6. Test Your Policy

After implementing your strategy, it is crucial to ensure its correctness and effectiveness. To do so, you should write some unit tests to verify that your strategy is functioning correctly. For example, you can test if the strategy can execute in a specific environment and if the output of the strategy matches the expected results. You can refer to the documentation in the DI-engine for guidance on how to write unit tests. You can add your tests in the lzero/policy/tests. When writing tests, try to consider all possible scenarios and boundary conditions to ensure your strategy can run properly in various situations.

Here is an example of unit testing in LightZero. In this example, we test the inverse_scalar_transform and InverseScalarTransformmethods. Both methods reverse the transformation of a given value, but they have different implementations. In the unit test, we apply these two methods to the same set of data and compare the output results. If the results are the same, the test passes.

import pytest
import torch
from lzero.policy.scaling_transform import DiscreteSupport, inverse_scalar_transform, InverseScalarTransform

@pytest.mark.unittest
def test_scaling_transform():
    import time
    logit = torch.randn(16, 601)
    discrete_support = DiscreteSupport(-300., 301., 1.)
    start = time.time()
    output_1 = inverse_scalar_transform(logit, discrete_support)
    print('t1', time.time() - start)
    handle = InverseScalarTransform(discrete_support)
    start = time.time()
    output_2 = handle(logit)
    print('t2', time.time() - start)
    assert output_1.shape == output_2.shape == (16, 1)
    assert (output_1 == output_2).all()

In the unit test file, you need to mark the tests with @pytest.mark.unittest to include them in the Python testing framework. This allows you to run the unit test file directly by entering pytest -sv xxx.py in the command line. -sv is a command option that, when used, prints detailed information to the terminal during the test execution for easier inspection.

7. Comprehensive Testing and Running

After ensuring the basic functionality of the policy, you need to use classic environments like cartpole to conduct comprehensive correctness and convergence tests on your policy. This is to verify that your policy can work effectively not only in unit tests but also in real game environments.
You can write related configuration files and entry programs by referring to cartpole_muzero_config.py. During the testing process, pay attention to record performance data of the policy, such as the score of each round, the convergence speed of the policy, etc., for analysis and improvement.

8. Contribution

After completing all the above steps, if you wish to contribute your policy to the LightZero repository, you can submit a Pull Request on the official repository. Before submission, ensure your code complies with the repository’s coding standards, all tests have passed, and there are sufficient documents and comments to explain your code and policy.
In the description of the PR, explain your policy in detail, including its working principle, your implementation method, and its performance in tests.
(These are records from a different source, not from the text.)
* half-Heusler CuMgSb (No. 216), (001) biaxial strain, ε_∥ = +3%, ε_⊥ = 0: GGA-PBEsol (remark: without LO-TO splitting) ω_max(Γ) 206 cm⁻¹
* orthorhombic HMnOI (No. 26): r²SCAN total magnetic moment per atom 0.00 Bohr magnetons per atom
* Ta2Te8ICl (C2): r2SCAN0 computed E_gap 1.36 eV
* cubic SnInAg (No. 216): r²SCAN density 7.309 g/cm3, ⟨d_NN⟩ 2.931 angstrom, lattice constant a 6.770 angstrom, average of the 8 shortest interatomic distances from the In site 2.931 angstrom
* zircon-type ScPO4 (No. 141), uniaxially strained by +2.4% along [100]: GGA-PBEsol volume 10.6 Å³/atom; vs lab value: unstrained ScPO4 (I41/amd): volume = 10.43 Å³/atom (diffraction)
* tetragonal Ni4PtCo3 (No. 123): MACE-MPA-0 (machine-learned potential) c44 131.1 GPa, Poisson's ratio (Voigt–Reuss–Hill average) 0.294, longitudinal sound velocity v_l (polycrystalline) 5.834 km s⁻¹, shear sound speed (polycrystalline) 3.152 km s⁻¹, θ_D^el 461.3 K
* trigonal AlFeNaH6 (No. 149): WC computed E_gap 1.00 eV
* HgPbSTe (R3m): r²SCAN density 6.725 g/cm3, ⟨d_NN⟩ 2.779 angstrom, lattice constant a 4.296 angstrom, lattice parameter c 26.29 angstrom, mean distance between the Pb site and its first-shell neighbors 3.014 angstrom
* monoclinic MoVS4 (No. 12): rVV10 DOS within ~0.4 eV of E_F 0.579 states/eV per atom
* In3Se4 (R-3m), -3.6% uniaxial strain along [1-100]: HSE06+D3(BJ) volume 23.7 Å³/atom
* trigonal RhTeBr (No. 156): LDA Hill shear modulus 17.41 GPa, VRH-averaged elastic modulus E 44.95 GPa, c11 103.9 GPa, c12 38.89 GPa, c13 23.25 GPa
* monoclinic CaBaSeTe (No. 8): r2SCANh computed E_gap 2.50 eV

This will help others understand your contribution and speed up the PR review process.

Considerations

Ensure that your code complies with the Python PEP8 coding standards.
When implementing methods like _forward_learn, _forward_collect, and _forward_eval, ensure that you correctly handle input and returned data.
When writing your policy, ensure that you consider different types of environments. Your policy should be able to handle various environments.
When implementing your policy, try to make your code as modular as possible, facilitating others to understand and reuse your code.
Write clear documentation and comments describing how your policy works and how your code implements this policy. Strive to maintain the core meaning of the content while enhancing its professionalism and fluency.